Christopher Ries working in his glass art workshop.

Art critic, professor James Yood at Northwestern University described Christopher Reis glass as “an art of such suggestiveness and finesse, of ceaseless transition and surprise that it constitutes one of the most intriguing exercises in the poetics of optics anywhere in contemporary art.” Ries has won many accolades and his work is exhibited in museums and major collections across the U.S., Japan and Europe.

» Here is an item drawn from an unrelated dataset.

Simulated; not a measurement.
{"formula": "Sc7Ga2Te2", "space_group": "Imm2", "property": "orbital make-up of the electronic states", "method": {"name": "r²SCAN, with Löwdin's projections of the states", "program": "our DFT code", "known_error": "In our tests on 61 crystals, our DFT code and VASP agreed within 0.05 eV on a centre and 1 point on a share nine times in ten, but another choice of orbitals often changes a share by 10 to 60% of itself, and typically moves a centre by 0.1 eV, or by 0.3 for an early metal's d and 0.7 for a metal's p."}, "notes": ["Our DFT code projects the states on free atoms' orbitals, made orthogonal by Löwdin's method, and our own script averages over energy, so counts and shares are approximate.", "A shell's centre is the mean energy of the middle 80% of its filled states, over all its element's atoms, and its marks are the means around their 10% and 90% points. Its count includes its share of the bonds, so a formally empty shell has one too.", "Energies are from the Fermi level, and states are counted down to −17 eV. A shell may have gaps between its marks, so its centre is a mean and needn't be a level. Weight in a distant band can pull a mark far out, and the centre too.", "Densities of states are of both spins, and are converged to about 5%, except beside narrow peaks and in dips. Those at the Fermi level are averaged over about 0.1 eV, so beside a steep edge they take in its tail.", "The rest of the states lies in shells that aren't named, such as most elements' outer s, or in no orbital, as between the atoms. Most metals' empty p shells aren't projected on, so their neighbours' counts and shares take in part of that weight.", "The d shell of Sc is wide enough to take in part of the neighbours' states, so its weight in the filled states and at the Fermi level can be too high.", "These states are calculated without spin–orbit coupling, which would split Te 5p."], "caution": "The crystal's structure or ground state is in some doubt; see the notes after the results.", "values": {"filled_shells": {"Sc 3d": {"electrons_per_atom": 1.9, "centre_eV": -1.51, "lower_mark_eV": -5.2, "upper_mark_eV": -0.2}, "Ga 4s": {"electrons_per_atom": 1.3, "centre_eV": -6.52, "lower_mark_eV": -7.3, "upper_mark_eV": -4.5}, "Ga 4p": {"electrons_per_atom": 2.9, "centre_eV": -1.83, "lower_mark_eV": -3.7, "upper_mark_eV": -0.9}, "Te 5s": {"electrons_per_atom": 1.7, "centre_eV": -12.72, "lower_mark_eV": -13.1, "upper_mark_eV": -11.4}, "Te 5p": {"electrons_per_atom": 4.6, "centre_eV": -4.45, "lower_mark_eV": -5.6, "upper_mark_eV": -2.7}}, "states_at_the_fermi_level_per_eV_per_atom": 0.58, "mean_states_per_eV_per_atom_in_ranges_from_the_fermi_level": {"−1.5 to 0 eV": 0.72, "−0.3 to 0 eV": 0.62, "0 to 0.3 eV": 0.72, "0 to 1.5 eV": 0.92}, "shares_at_the_fermi_level_percent": {"Sc 3d": 84, "Ga 4p": 5, "Te 5p": 1, "the rest": 9}, "states_at_the_fermi_level_per_eV_per_atom_of_its_element": {"Sc 3d": 0.77, "Ga 4s": 0.01, "Ga 4p": 0.15, "Te 5s": 0.004, "Te 5p": 0.048}}, "structure": {"cell": {"a": 4.068, "b": 13.849, "c": 8.897}, "sites": [["Sc", "2a", 0, 0, 0], ["Sc", "4d", 0, 0.1316, 0.4001], ["Sc", "4d", 0, 0.315, 0.6136], ["Sc", "4d", 0, 0.3531, 0.2472], ["Ga", "4d", 0, 0.2314, 0.9227], ["Te", "2a", 0, 0, 0.6576], ["Te", "2b", 0, 0.5, 0.7593]], "relaxed_in": "r²SCAN", "starting_structure": "a calculated one from the Alexandria database"}, "ground_state": {"method": "r²SCAN", "program": "our DFT code", "energy_above_hull_meV_per_atom": 18, "magnetic_order": "antiferromagnetic"}, "notes_on_the_results": {"notes": ["Within 1.5 eV of the Fermi level the density of states, per eV and atom and averaged over about 0.1 eV, is highest (1.39) at +0.65 eV. It stays above half of that from +0.12 to +1.18 eV. Within 1.5 eV of the Fermi level it is lowest (0.26) at −1.00 eV.", "The remaining notes are on the crystal's structure and ground state.", "DFT often gives a metal weak moments that the real one lacks, so this one's may not be real."]}, "run_times": {"this_property": ["Our DFT code, r²SCAN single point with density of states, with its SCF unconverged (22 atoms, 9×9×9 k-mesh, 17×17×17 k-mesh for the density of states, spin-polarised): 2.1 h on 16 vCPUs (AMD EPYC).", "Our DFT code, r²SCAN single point with density of states (22 atoms, 9×9×9 k-mesh, 17×17×17 k-mesh for the density of states, spin-polarised): 56 min on 32 vCPUs (Intel Xeon).", "Together these used 63 vCPU-hours."]}}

Glass Sculpture Collection

Christopher Ries glass is the largest collection of crystal sculpture. Ries’s chef-d’oeuvre was the largest monolithic glass sculpture in the world. Weighing almost 680 kilograms (1,500 pounds), it was sculpted from a block of glass weighing 3,000 pounds. Ries’s Sunflower IV is one of his most famous sculptures. This weighs 1,100 pounds and it took around four months and over 1,800 hours to carve.

When describing his work, Ries has used the phrase “vessel for light” to describe his pieces. In speaking of his glass sculptures, he said; “all that we know about the universe, the composition of the stars, and the distances within the universe are studied through light…It is the one medium that gathers, focuses, amplifies, transmits, filters, diffuses and reflects it. It is the quintessential medium for light. I see it all on a symbolic level.”

Christopher Ries has four children: Banks, Chase, Catherine and Caroline.